Taylor's old
friend Blinky, a business associate also of Norris and Frank Carbo, is a very
wicked, very ugly, squat little man with such a good eye for fighters that at
one time he could boast, "I got 'em surrounded. I got the merchandise and
Norris has got to buy." This was 1952, when Blinky's "merchandise"
included former Lightweight Champion Ike Williams, Coley Wallace, Clarence
Henry, Dan Bucceroni and Johnny Saxton, all prominent main-eventers. Williams
and Henry are used up now but in Johnny Saxton he has the current welterweight
champion.
Blinky, however,
is a man of parts. Boxing is only one interest, another being the numbers
racket. We first get a look at his methods as a numbers operator in 1946, when
a misguided young rival racketeer named Sherman Lucas—according to Lucas' later
testimony before a Philadelphia grand jury—was taken for a "ride" for
cutting in on Blinky's territory. Lucas was driving home one evening,
accompanied by two friends, when two strange cars trailed him and blocked his
escape. Three men jumped out of one car, according to Columnist Earl Selby's
Philadelphia Bulletin account, and "...His two friends were pulled out,
backed up against a house wall and, with guns jammed in their midriffs, told to
shut up...Lucas was shoved away from the driver's seat and one of the three got
behind the wheel...Lucas once grabbed the wheel and tried to wreck the car.
Shouting, 'You dirty_____We'll get you for that,' the man in the back clipped
Lucas on the head with a blackjack...'Get out of the car,' he was told. He
waited for the driver to step out, then followed. But as he did, Lucas suddenly
swung a roundhouse punch to the man's stomach. The man's pistol dropped to the
pavement; so did he. Lucas jumped over the writhing abductor and ran off into
the flat-lands; the darkness which the thugs had expected to cover their work
now turned to his advantage. He remembers hearing two or three shots and
abruptly dropped to the cold ground. For several minutes he didn't dare to
move; then there was a sudden roar of fire behind him and he heard a car speed
away. He turned to see his car in flames. The assailants had fled in one of the
other cars...."
Lucas, according
to his testimony, did not know the men, but through the underworld found out
that they were Blinky and two associates named Jimmy Singleton and Joe Coffey.

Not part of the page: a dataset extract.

{"material": "Fmmm Rb₂P₃(011) on P-3m1 SrMg₂As₂(10-11)", "family": "junctions of semiconductors and insulators", "design": {"substrate": "SrMg2As2", "film": "Rb2P3", "fit": 1}, "method": "One abrupt interface between two stoichiometric slabs in vacuum, at 0 K, with the film strained to the substrate. Indices are on the axes of each space group's standard setting. Each crystal was relaxed beforehand in r²SCAN+rVV10 in VASP. The learned potential PET-MAD ranked its faces and endings, and with D3 chose the arrangement, and but for magnetic metals and some other magnets set the film's thinning and inner displacements and each slab's far face, which DFT holds as they are. r²SCAN+rVV10 in our DFT code (PAW, 480 eV, dipole correction) relaxed up to 6 Å on each side of the interface, and the same atoms of each slab alone, for up to three pairs of endings. The values are those of the pair with the highest work of separation less the cost of its two cuts, which is the potential's less what the bare slabs gain in DFT. Band edges are those of the unstrained bulk crystals in HSE06, plus any spin–orbit shift from r²SCAN in VASP, lined up by the atoms' potentials in each slab's middle, and followed to the interface along any field there.", "check_against_measurements": {"summary": "The valence offsets were compared with published measurements on 103 pairs, whatever face was measured, and the conduction offsets on 40, many of them derived from measured gaps. They were 0.91 and 0.93 eV off (root mean square). Half of the valence offsets were within 0.38 eV, but 19 missed by over 1 eV, and the worst by 3.9 eV. Sorted afterwards, those with a face that is said to be made neutral by a partly filled plane, or with a warning of a field, did no better than predicting no change, and those with a gap of over 6 eV were about 1.2 eV off. The work and the dipole are unchecked. About a fifth of the library was added after this comparison: most of its magnets, ordered alloys and semimetals, every crystal of over 24 atoms, and those with Pr, Nd or a noble gas.", "properties": {"valence offset": {"bar": "missed, with a mean error in a change of 0.92 eV, against a bar of 0.35 and 1.76 for predicting no change", "least_change_taken_as_resolved": "0.95 eV"}, "conduction offset": {"bar": "missed, with a mean error in a change of 0.70 eV, against a bar of 0.35 and 1.42 for predicting no change", "least_change_taken_as_resolved": "0.95 eV"}}}, "warnings": ["Nothing tests how far the two crystals would react in time, or whether this interface could be grown. Other faces, endings or oxygen contents can give very different values."], "substrate": {"formula": "SrMg2As2", "space_group": "P-3m1", "lattice_lengths_A": [4.402, 4.402, 7.389], "face": "(10-11)", "cells_in_the_ending": 1, "outer_planes_before_relaxing": "Mg, SrAs at 0.9 Å, As at 1.2 Å, Mg at 2.0 Å", "on_the_relaxed_bare_face": "each element's outermost atom lies at a depth of 0.0 Å for Mg, 0.4 Å for As and 0.7 Å for Sr", "hse06_gap_eV": 1.86, "r2scan_rvv10_gap_without_spin_orbit_coupling_eV": 1.7, "spin_orbit_coupling_included": true, "bare_ionisation_energy_eV": 4.01, "bare_electron_affinity_eV": 2.15}, "film": {"formula": "Rb2P3", "space_group": "Fmmm", "lattice_lengths_A": [8.96, 9.588, 14.57], "face": "(011)", "cells_in_the_ending": 1, "outer_planes_before_relaxing": "Rb, P at 0.6 Å, P₂ at 1.2 Å, Rb₂ at 1.7 Å", "on_the_relaxed_bare_face": "each element's outermost atom lies at a depth of 0.0 Å for Rb and 0.7 Å for P", "note": "The lattice lengths are the unstrained crystal's, and the bare levels the strained film's.", "hse06_gap_eV": 1.36, "r2scan_rvv10_gap_without_spin_orbit_coupling_eV": 0.94, "spin_orbit_coupling_included": true, "bare_ionisation_energy_eV": 2.47, "bare_electron_affinity_eV": 1.11}, "fit": "2 cells of Rb₂P₃(011) on 4 of SrMg₂As₂(10-11), with [100] along [1-210], in 146.4 Å² and 240 atoms; the film is strained by −1.7% and −4.7% in the plane and +2.6% along its normal", "values": {"valence_offset_eV": 0.38, "conduction_offset_eV": -0.12, "work_of_separation_J_per_m2": 0.43, "shortest_distance_across_A": 2.55, "interface_dipole_eV": -1.16, "alignment": "between types I and II, as the two conduction edges are nearly level"}, "standard_errors": {"work_of_separation_J_per_m2": 0.04, "valence_offset_eV": 0.01, "conduction_offset_eV": 0.01, "interface_dipole_eV": 0.02, "shortest_distance_across_A": 0.02}, "definitions": {"valence_offset_eV": "The film's valence edge less the substrate's.", "conduction_offset_eV": "The film's conduction edge less the substrate's.", "work_of_separation_J_per_m2": "The energy to part the interface into two relaxed slabs, with the film still strained.", "shortest_distance_across_A": "The shortest distance between an atom of the substrate and one of the film.", "interface_dipole_eV": "How far joining raises the film's levels against the substrate's, from where a common vacuum level puts them.", "standard_errors": "Rough allowances for tied endings, a field in a slab, charge in r²SCAN's bands or a semimetal's gap on the k-mesh. They aren't statistical, and leave out the method's own error."}, "search": ["the learned potential PET-MAD, with D3's dispersion, relaxed 32 placings of 2 pairs of endings, and has a work of separation of 0.41 J/m² for this one", "SrMg₂As₂ ends, before relaxing and in one cell of its face, in Mg, SrAs at 0.9 Å, As at 1.2 Å, Mg at 2.0 Å", "Rb₂P₃ ends, before relaxing and in one cell of its face, in Rb, P at 0.6 Å, P₂ at 1.2 Å, Rb₂ at 1.7 Å"], "other_endings": ["in the same DFT with Rb₂P₃ ending in Rb, P at 1.1 Å, P₂ at 1.7 Å, Rb₂ at 2.3 Å, which ranks 0.04 J/m² behind: valence offset +0.40 eV, conduction offset −0.10 eV, dipole −1.12 eV and work of separation 0.35 J/m², with a bare ionisation energy of 2.49 eV for Rb₂P₃ and P–Mg nearest across (its joined cell's furthest atom, of Rb, moved 0.54 Å)", "another pair of endings ties with the first, in this ranking or in the potential's alone, so its values could have come first"], "bonding": "shortest distance across 2.55 Å (P–Mg, the film's atom first); contacts within 1.17 times their covalent radii and 0.7 Å of both atoms' shortest: P–Mg 2.0 per nm² at 2.55–2.90 Å, Rb–As 2.0 per nm² at 3.35–3.82 Å, Rb–Mg 2.0 per nm² at 3.58–3.91 Å, Rb–Sr 2.0 per nm² at 3.63–4.78 Å", "structure": {"cell_A": [[-8.804, 0.0, 0.0], [0.0, -16.628, 0.0], [0.0, 0.0, 57.6]], "symbols": "Mg As Sr As Mg Mg As Sr As Mg Mg As Sr As Mg Mg As Sr As Mg Mg As Sr As Mg Mg As Sr As Mg Mg As Sr As Mg Mg As Sr As Mg Mg As Sr As Mg Mg As Sr As Mg Mg As Sr As Mg Mg As Sr As Mg Mg As Sr As Mg Mg As Sr As Mg Mg As Sr As Mg Mg As Sr As Mg Mg As Sr As Mg Mg As Sr As Mg Mg As Sr As Mg Mg As Sr As Mg Mg As Sr As Mg Mg As Sr As Mg Mg As Sr As Mg Mg As Sr As Mg Rb P P P Rb Rb P P P Rb Rb P P P Rb Rb P P P Rb Rb P P P Rb Rb P P P Rb Rb P P P Rb Rb P P P Rb Rb P P P Rb Rb P P P Rb Rb P P P Rb Rb P P P Rb Rb P P P Rb Rb P P P Rb Rb P P P Rb Rb P P P Rb Rb P P P Rb Rb P P P Rb Rb P P P Rb Rb P P P Rb Rb P P P Rb Rb P P P Rb Rb P P P Rb Rb P P P Rb", "substrate_atoms": 120, "positions_from_the_learned_potential_A": [[-4.4, -4.02, 6.52], [-6.6, -2.72, 6.93], [-4.4, -0.38, 7.2], [-4.4, -6.45, 7.43], [-6.6, -5.21, 8.27], [-6.6, -2.3, 9.58], [-4.4, -0.98, 10.33], [-4.4, -6.99, 10.6], [-6.6, -4.69, 10.87], [-4.4, -3.39, 11.59], [-4.4, -0.53, 12.98], [-4.4, -7.55, 13.74], [-6.6, -5.24, 13.98], [-4.4, -2.94, 14.22], [-6.6, -1.64, 14.98], [-4.4, -7.1, 16.37], [-6.6, -5.8, 17.13], [-4.4, -3.5, 17.37], [-6.6, -1.19, 17.61], [-6.6, -8.21, 18.37], [-6.6, -5.35, 19.75], [-4.4, -4.06, 20.49], [-6.6, -1.77, 20.73], [-6.61, -7.74, 20.96], [-4.39, -6.44, 21.75], [-4.34, -3.55, 23.09], [-6.6, -2.3, 23.86], [-6.58, -8.29, 23.89], [-4.39, -6.05, 24.41], [-6.58, -4.75, 24.77], [-0.0, -4.02, 6.52], [-2.2, -2.72, 6.93], [-0.0, -0.38, 7.2], [-0.0, -6.45, 7.43], [-2.2, -5.21, 8.27], [-2.2, -2.3, 9.58], [-0.0, -0.98, 10.33], [-0.0, -6.99, 10.6], [-2.2, -4.69, 10.87], [-8.8, -3.39, 11.59], [-0.0, -0.53, 12.98], [-8.8, -7.55, 13.74], [-2.2, -5.24, 13.98], [-0.0, -2.94, 14.22], [-2.2, -1.64, 14.98], [-0.0, -7.1, 16.37], [-2.2, -5.8, 17.13], [-0.0, -3.5, 17.37], [-2.2, -1.19, 17.61], [-2.2, -8.21, 18.37], [-2.2, -5.35, 19.75], [-0.0, -4.07, 20.5], [-2.2, -1.76, 20.73], [-2.2, -7.77, 21.02], [-0.02, -6.44, 21.79], [-0.05, -3.55, 23.11], [-2.18, -2.27, 23.91], [-2.22, -8.37, 24.12], [-0.01, -6.05, 24.51], [-2.22, -4.62, 25.12], [-2.2, -12.34, 6.52], [-4.4, -11.03, 6.93], [-2.2, -8.7, 7.2], [-2.2, -14.77, 7.43], [-4.4, -13.53, 8.27], [-4.4, -10.62, 9.58], [-2.2, -9.3, 10.33], [-2.2, -15.3, 10.6], [-4.4, -13.0, 10.87], [-2.2, -11.7, 11.59], [-2.2, -8.85, 12.98], [-2.2, -15.86, 13.74], [-4.4, -13.56, 13.98], [-2.2, -11.25, 14.22], [-4.4, -9.95, 14.98], [-2.2, -15.41, 16.37], [-4.4, -14.12, 17.13], [-2.2, -11.81, 17.37], [-4.4, -9.5, 17.61], [-4.4, -16.52, 18.37], [-4.4, -13.67, 19.75], [-2.21, -12.36, 20.48], [-4.41, -10.08, 20.75], [-4.41, -16.07, 21.02], [-2.2, -14.75, 21.72], [-2.24, -11.89, 23.1], [-4.44, -10.6, 23.98], [-4.36, -0.02, 24.08], [-2.2, -14.36, 24.34], [-4.31, -12.96, 25.19], [-6.6, -12.34, 6.52], [-0.0, -11.03, 6.93], [-6.6, -8.7, 7.2], [-6.6, -14.77, 7.43], [-0.0, -13.53, 8.27], [-0.0, -10.62, 9.58], [-6.6, -9.3, 10.33], [-6.6, -15.3, 10.6], [-0.0, -13.0, 10.87], [-6.6, -11.7, 11.59], [-6.6, -8.85, 12.98], [-6.6, -15.86, 13.74], [-0.0, -13.56, 13.98], [-6.6, -11.25, 14.22], [-8.8, -9.95, 14.98], [-6.6, -15.41, 16.37], [-8.8, -14.12, 17.13], [-6.6, -11.81, 17.37], [-0.0, -9.5, 17.61], [-8.8, -16.52, 18.37], [-0.0, -13.67, 19.75], [-6.6, -12.39, 20.55], [-0.01, -10.09, 20.74], [-8.78, -16.06, 20.98], [-6.6, -14.76, 21.84], [-6.6, -11.91, 23.18], [-0.01, -10.6, 23.88], [-0.06, -16.6, 23.97], [-6.63, -14.33, 24.71], [-0.14, -12.95, 25.09], [-2.78, -7.64, 51.08], [-7.2, -5.17, 50.32], [-0.22, -6.06, 49.71], [-5.38, -6.07, 49.74], [-0.54, -2.84, 48.98], [-5.06, -2.84, 48.97], [-5.35, -7.92, 48.69], [-0.23, -7.93, 48.68], [-7.19, -8.71, 47.88], [-2.79, -6.02, 47.24], [-7.19, -5.58, 46.82], [-2.79, -2.71, 46.29], [-4.64, -3.59, 45.62], [-0.94, -3.59, 45.63], [-5.06, -8.63, 45.02], [-0.5, -8.63, 45.02], [-0.94, -5.35, 44.41], [-4.64, -5.36, 44.41], [-2.78, -6.26, 43.81], [-7.19, -3.44, 43.17], [-2.78, -3.01, 42.76], [-7.18, -8.49, 42.13], [-0.23, -9.4, 41.53], [-5.33, -9.4, 41.52], [-0.66, -6.12, 40.92], [-4.91, -6.12, 40.91], [-5.34, -2.83, 40.3], [-0.23, -2.85, 40.3], [-7.19, -3.75, 39.7], [-2.78, -9.24, 39.06], [-7.18, -8.81, 38.65], [-2.78, -5.98, 38.02], [-4.63, -6.89, 37.42], [-0.93, -6.88, 37.42], [-5.06, -3.61, 36.81], [-0.5, -3.6, 36.8], [-0.94, -8.64, 36.19], [-4.64, -8.65, 36.2], [-2.78, -9.55, 35.59], [-7.19, -6.73, 34.95], [-2.78, -6.3, 34.54], [-7.18, -3.47, 33.91], [-0.23, -4.38, 33.31], [-5.33, -4.37, 33.31], [-0.66, -9.41, 32.7], [-4.91, -9.4, 32.7], [-5.33, -6.13, 32.07], [-0.22, -6.13, 32.06], [-7.18, -7.01, 31.4], [-2.78, -4.16, 30.95], [-7.14, -3.73, 30.49], [-2.67, -9.27, 29.74], [-4.61, -10.02, 29.23], [-0.95, -10.18, 28.83], [-4.88, -6.82, 28.36], [-0.45, -6.85, 28.42], [-0.85, -3.49, 28.17], [-4.54, -3.46, 27.89], [-2.67, -4.47, 27.67], [-7.08, -10.32, 26.78], [-2.78, -15.95, 51.08], [-7.2, -13.48, 50.32], [-0.22, -14.38, 49.71], [-5.38, -14.38, 49.74], [-0.54, -11.15, 48.98], [-5.06, -11.16, 48.97], [-5.35, -16.24, 48.69], [-0.23, -16.24, 48.68], [-7.19, -0.39, 47.88], [-2.79, -14.34, 47.24], [-7.19, -13.89, 46.82], [-2.79, -11.03, 46.29], [-4.64, -11.9, 45.62], [-0.94, -11.91, 45.63], [-5.06, -0.32, 45.02], [-0.5, -0.31, 45.02], [-0.94, -13.66, 44.41], [-4.64, -13.67, 44.41], [-2.78, -14.58, 43.81], [-7.19, -11.76, 43.17], [-2.78, -11.32, 42.76], [-7.18, -0.18, 42.13], [-0.23, -1.09, 41.53], [-5.33, -1.08, 41.52], [-0.66, -14.44, 40.92], [-4.91, -14.43, 40.91], [-5.34, -11.15, 40.3], [-0.23, -11.16, 40.3], [-7.19, -12.06, 39.7], [-2.78, -0.93, 39.06], [-7.18, -0.5, 38.65], [-2.78, -14.3, 38.02], [-4.63, -15.2, 37.42], [-0.93, -15.2, 37.42], [-5.06, -11.92, 36.81], [-0.5, -11.92, 36.8], [-0.94, -0.32, 36.19], [-4.64, -0.34, 36.2], [-2.78, -1.24, 35.59], [-7.19, -15.04, 34.95], [-2.78, -14.61, 34.54], [-7.18, -11.78, 33.91], [-0.23, -12.69, 33.31], [-5.33, -12.68, 33.31], [-0.66, -1.1, 32.7], [-4.91, -1.09, 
0.5 eV too low on silicon, on average, and 0.5 eV too high on germanium. Barriers for holes were 0.7 eV too high on average, and Al₂O₃'s and HfO₂'s on silicon 0.9 to 2.3 eV too high. Nine of the alloy channels weren't compared, SiGe among them. The channel's gap, which the barrier for electrons subtracts, is unchecked, as are the density, the permittivity and the bonds.", "properties": {}}, "caveats": ["The potential feels no long-range field, and it sets where the ions near the interface end up, and so the interface's dipole. Melting eight pairs again in r²SCAN moved their mean barriers by up to 0.7 eV, and the standard errors leave that out.", "A stack has a gap if r²SCAN gives it over 0.3 eV at its one k-point. The others are averaged in, and the mean is unsound if they are the majority.", "By our own rule, a cell is partly crystallised if its cations' strongest Bragg peak is over half a perfect crystal's. Glassy ones have 0.15 to 0.4 of it, and some lie between.", "The hybrid's gaps of these glasses can miss those of real films by about 2 eV either way. Silica's is 9.9 eV against a measured 8.9 (Afanas'ev and Stesmans, 2000)."], "this_stack": {"electron_barrier_ev": 1.839, "hole_barrier_ev": 1.553, "r2scan_gap_at_one_k_point_ev": 1.544}, "mean_of_all_stacks": {"electron_barrier_ev": 1.77, "hole_barrier_ev": 1.621, "percent_with_a_gap": 100.0}, "partly_crystallised": false, "strongest_bragg_peak_of_the_cations": 0.165, "mean_atom_of_the_channel_faces": {"bonds_to_insulator_anions": 2.438, "bonds_to_insulator_cations": 0.438, "bonds_along_the_face": 0.0, "share_with_under_four_bonds": 0.0}, "largest_force_left_ev_angstrom": 0.131, "quench_ps": 13.8, "structure_from_learned_potential": {"lattice_angstrom": [[11.81, 0.0, 0.0], [0.0, 11.81, 0.0], [0.0, 0.0, 33.23]], "sites_fractional": [["In", 0.9998, 0.9719, 0.4438], ["In", 0.2741, 0.2781, 0.4457], ["In", 0.9873, 0.5022, 0.4424], ["In", 0.2717, 0.7655, 0.4525], ["In", 0.4849, 0.9911, 0.4516], ["In", 0.7572, 0.2569, 0.438], ["In", 0.5009, 0.5086, 0.4308], ["In", 0.7622, 0.7611, 0.4417], ["P", 0.1254, 0.3766, 0.4012], ["P", 0.3756, 0.1233, 0.4033], ["P", 0.137, 0.8646, 0.3998], ["P", 0.3667, 0.6373, 0.3975], ["P", 0.6333, 0.3738, 0.3933], ["P", 0.8756, 0.1097, 0.4029], ["P", 0.6209, 0.8829, 0.4038], ["P", 0.8777, 0.6314, 0.3957], ["In", 0.001, 0.2473, 0.3571], ["In", 0.2518, 0.0017, 0.3563], ["In", 0.0059, 0.7519, 0.354], ["In", 0.247, 0.5005, 0.355], ["In", 0.4976, 0.2451, 0.3555], ["In", 0.7458, 0.9982, 0.3554], ["In", 0.504, 0.7544, 0.3557], ["In", 0.7556, 0.5056, 0.3529], ["P", 0.125, 0.125, 0.311], ["P", 0.375, 0.375, 0.311], ["P", 0.125, 0.625, 0.311], ["P", 0.375, 0.875, 0.311], ["P", 0.625, 0.125, 0.311], ["P", 0.875, 0.375, 0.311], ["P", 0.625, 0.625, 0.311], ["P", 0.875, 0.875, 0.311], ["In", 0.0, 0.0, 0.2665], ["In", 0.25, 0.25, 0.2665], ["In", 0.0, 0.5, 0.2665], ["In", 0.25, 0.75, 0.2665], ["In", 0.5, 0.0, 0.2665], ["In", 0.75, 0.25, 0.2665], ["In", 0.5, 0.5, 0.2665], ["In", 0.75, 0.75, 0.2665], ["P", 0.125, 0.375, 0.2221], ["P", 0.375, 0.125, 0.2221], ["P", 0.125, 0.875, 0.2221], ["P", 0.375, 0.625, 0.2221], ["P", 0.625, 0.375, 0.2221], ["P", 0.875, 0.125, 0.2221], ["P", 0.625, 0.875, 0.2221], ["P", 0.875, 0.625, 0.2221], ["In", 0.0, 0.25, 0.1777], ["In", 0.25, 0.0, 0.1777], ["In", 0.0, 0.75, 0.1777], ["In", 0.25, 0.5, 0.1777], ["In", 0.5, 0.25, 0.1777], ["In", 0.75, 0.0, 0.1777], ["In", 0.5, 0.75, 0.1777], ["In", 0.75, 0.5, 0.1777], ["P", 0.125, 0.125, 0.1333], ["P", 0.375, 0.375, 0.1333], ["P", 0.125, 0.625, 0.1333], ["P", 0.375, 0.875, 0.1333], ["P", 0.625, 0.125, 0.1333], ["P", 0.875, 0.375, 0.1333], ["P", 0.625, 0.625, 0.1333], ["P", 0.875, 0.875, 0.1333], ["In", 0.0087, 0.9916, 0.0908], ["In", 0.2489, 0.2568, 0.0898], ["In", 0.0098, 0.4953, 0.09], ["In", 0.2523, 0.7463, 0.0882], ["In", 0.5083, 0.9951, 0.0896], ["In", 0.7409, 0.2559, 0.0891], ["In", 0.5015, 0.5, 0.0833], ["In", 0.7514, 0.7453, 0.0891], ["P", 0.1491, 0.3976, 0.0426], ["P", 0.3899, 0.1372, 0.0505], ["P", 0.1275, 0.8698, 0.0431], ["P", 0.3716, 0.6352, 0.0384], ["P", 0.6225, 0.3646, 0.0371], ["P", 0.8774, 0.122, 0.0533], ["P", 0.6264, 0.8678, 0.0429], ["P", 0.883, 0.6199, 0.0476], ["In", 0.0147, 0.2501, 0.0207], ["In", 0.2669, 0.0064, 0.011], ["In", 0.9991, 0.7396, 0.9993], ["In", 0.2476, 0.5557, 0.9789], ["In", 0.4505, 0.2552, 0.9881], ["In", 0.7708, 0.9904, 0.0083], ["In", 0.4957, 0.7632, 0.9925], ["In", 0.7861, 0.469, 0.0039], ["N", 0.2389, 0.6135, 0.6266], ["O", 0.1038, 0.3005, 0.9388], ["O", 0.068, 0.0593, 0.7779], ["O", 0.7938, 0.7656, 0.6743], ["O", 0.5878, 0.0612, 0.4952], ["O", 0.413, 0.541, 0.8363], ["O", 0.7564, 0.7153, 0.5906], ["O", 0.2137, 0.1227, 0.63], ["O", 0.7684, 0.4587, 0.7601], ["O", 0.0518, 0.0313, 0.5861], ["O", 0.0298, 0.1359, 0.6891], ["Si", 0.9676, 0.3208, 0.934], ["Si", 0.5056, 0.5596, 0.8007], ["N", 0.6558, 0.2713, 0.7415], ["O", 0.708, 0.7307, 0.507], ["Si", 0.4058, 0.0066, 0.936], ["Ti", 0.549, 0.7991, 0.818], ["Si", 0.0037, 0.9076, 0.5996], ["Ti", 0.2068, 0.0299, 0.795], ["Ti", 0.7973, 0.8, 0.5474], ["Ti", 0.1774, 0.1093, 0.6839], ["O", 0.4338, 0.3546, 0.4537], ["Si", 0.1219, 0.8397, 0.6749], ["O", 0.2718, 0.877, 0.7851], ["O", 0.6323, 0.6241, 0.4466], ["Ti", 0.679, 0.5779, 0.4963], ["O", 0.0024, 0.8566, 0.6984], ["Si", 0.2075, 0.9518, 0.8887], ["O", 0.9514, 0.8525, 0.5585], ["Ti", 0.0904, 0.7129, 0.9083], ["Si", 0.801, 0.8174, 0.7885], ["O", 0.0815, 0.7532, 0.796], ["O", 0.9453, 0.4242, 0.9039], ["Ti", 0.2049, 0.5037, 0.76], ["O", 0.4708, 0.2845, 0.8517], ["O", 0.5407, 0.3262, 0.5578], ["Ti", 0.7522, 0.4816, 0.8135], ["N", 0.2151, 0.4876, 0.7013], ["Si", 0.2524, 0.6145, 0.6788], ["O", 0.9631, 0.7979, 0.9105], ["O", 0.4951, 0.4523, 0.771], ["Ti", 0.6828, 0.272, 0.5669], ["N", 0.7292, 0.0677, 0.7864], ["N", 0.8396, 0.521, 0.6289], ["O", 0.262, 0.3887, 0.7917], ["O", 0.1323, 0.6743, 0.5556], ["O", 0.9092, 0.334, 0.4635], ["O", 0.7283, 0.3216, 0.6154], ["O", 0.3612, 0.2557, 0.5146], ["N", 0.352, 0.9093, 0.4875], ["Ti", 0.3545, 0.2762, 0.8113], ["O", 0.3075, 0.7929, 0.5792], ["O", 0.4401, 0.5061, 0.6207], ["Ti", 0.7046, 0.6405, 0.9232], ["N", 0.3393, 0.5868, 0.9202], ["O", 0.2758, 0.6662, 0.7652], ["O", 0.5668, 0.0099, 0.7294], ["Si", 0.6182, 0.0188, 0.5403], ["Ti", 0.3674, 0.653, 0.8706], ["N", 0.0623, 0.5327, 0.7689], ["O", 0.6229, 0.4516, 0.6988], ["O", 0.7009, 0.1054, 0.971], ["N", 0.4954, 0.6873, 0.7768], ["N", 0.1351, 0.2305, 0.5619], ["Ti", 0.9919, 0.6276, 0.802], ["O", 0.7993, 0.5819, 0.9574], ["O", 0.434, 0.2305, 0.7673], ["N", 0.7, 0.1673, 0.8895], ["O", 0.9131, 0.3504, 0.9784], ["O", 0.3995, 0.4192, 0.9738], ["O", 0.4866, 0.7513, 0.8654], ["Si", 0.1706, 0.1028, 0.5843], ["O", 0.7873, 0.5718, 0.8776], ["Ti", 0.5083, 0.3314, 0.7374], ["Si", 0.8552, 0.8674, 0.9271], ["O", 0.5115, 0.9491, 0.5598], ["Ti", 0.8629, 0.902, 0.6831], ["Si", 0.3993, 0.7064, 0.7394], ["O", 0.8806, 0.8766, 0.9762], ["O", 0.7391, 0.4793, 0.5469], ["N", 0.0989, 0.6435, 0.958], ["N", 0.9601, 0.435, 0.5469], ["O", 0.7421, 0.7919, 0.9203], ["N", 0.8305, 0.3377, 0.6895], ["Ti", 0.7417, 0.2195, 0.7871], ["Ti", 0.8418, 0.3829, 0.5097], ["N", 0.3362, 0.1253, 0.9555], ["O", 0.6495, 0.1248, 0.5694], ["N", 0.3932, 0.6241, 0.6966], ["O", 0.3056, 0.6373, 0.4948], ["Si", 0.279, 0.3682, 0.682], ["N", 0.0737, 0.6218, 0.4807], ["O", 0.9147,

A "peace" meeting was arranged. Selby's story continues: "On the
designated night, Lucas recalled, a Packard coupe drew up in front, Singleton
and Palermo 'got out, and came into the apartment...Blinky, says Lucas, opened
the conversation by saying they were 'sorry' for the violence. He explained,
according to Lucas, that the boys had only intended to 'frighten' him so he
wouldn't continue pulling numbers bets from their territory."
Lucas later ended
in the state penitentiary for burglary. Blinky went on to become (local police
believe) one of the city's biggest numbers operators. In 1950 we find him
charged with disciplining a smalltime operator named Nicholas Marcus, who had
objected when Blinky failed to pay off on a winning number. According to a
United Press report, "Marcus said he was taken in Palermo's car and was
beaten and warned to 'keep his mouth shut.' Another meeting was arranged...A
car arrived, bearing Palermo, Singleton and Joseph Coffey. Coffey shouted,
'Come on boys, get in.' " Realizing they were to be taken for a
"ride," Marcus and a friend who was with him jumped into their own car
and tore away at high speed, with Palermo's car in pursuit. There was a running
gun battle. Then the Marcus car crashed into another car, and Palermo and his
pals sped away. Marcus identified them to the police, and Blinky was charged
with reckless use of firearms, violating the Uniform Firearms Act, assault with
intent to kill, and aiding and abetting an illegal lottery. However, Marcus and
his friend refused to testify, and so the case had to be dropped.
Blinky has been
arrested many times on many charges, but never has been convicted of a felony.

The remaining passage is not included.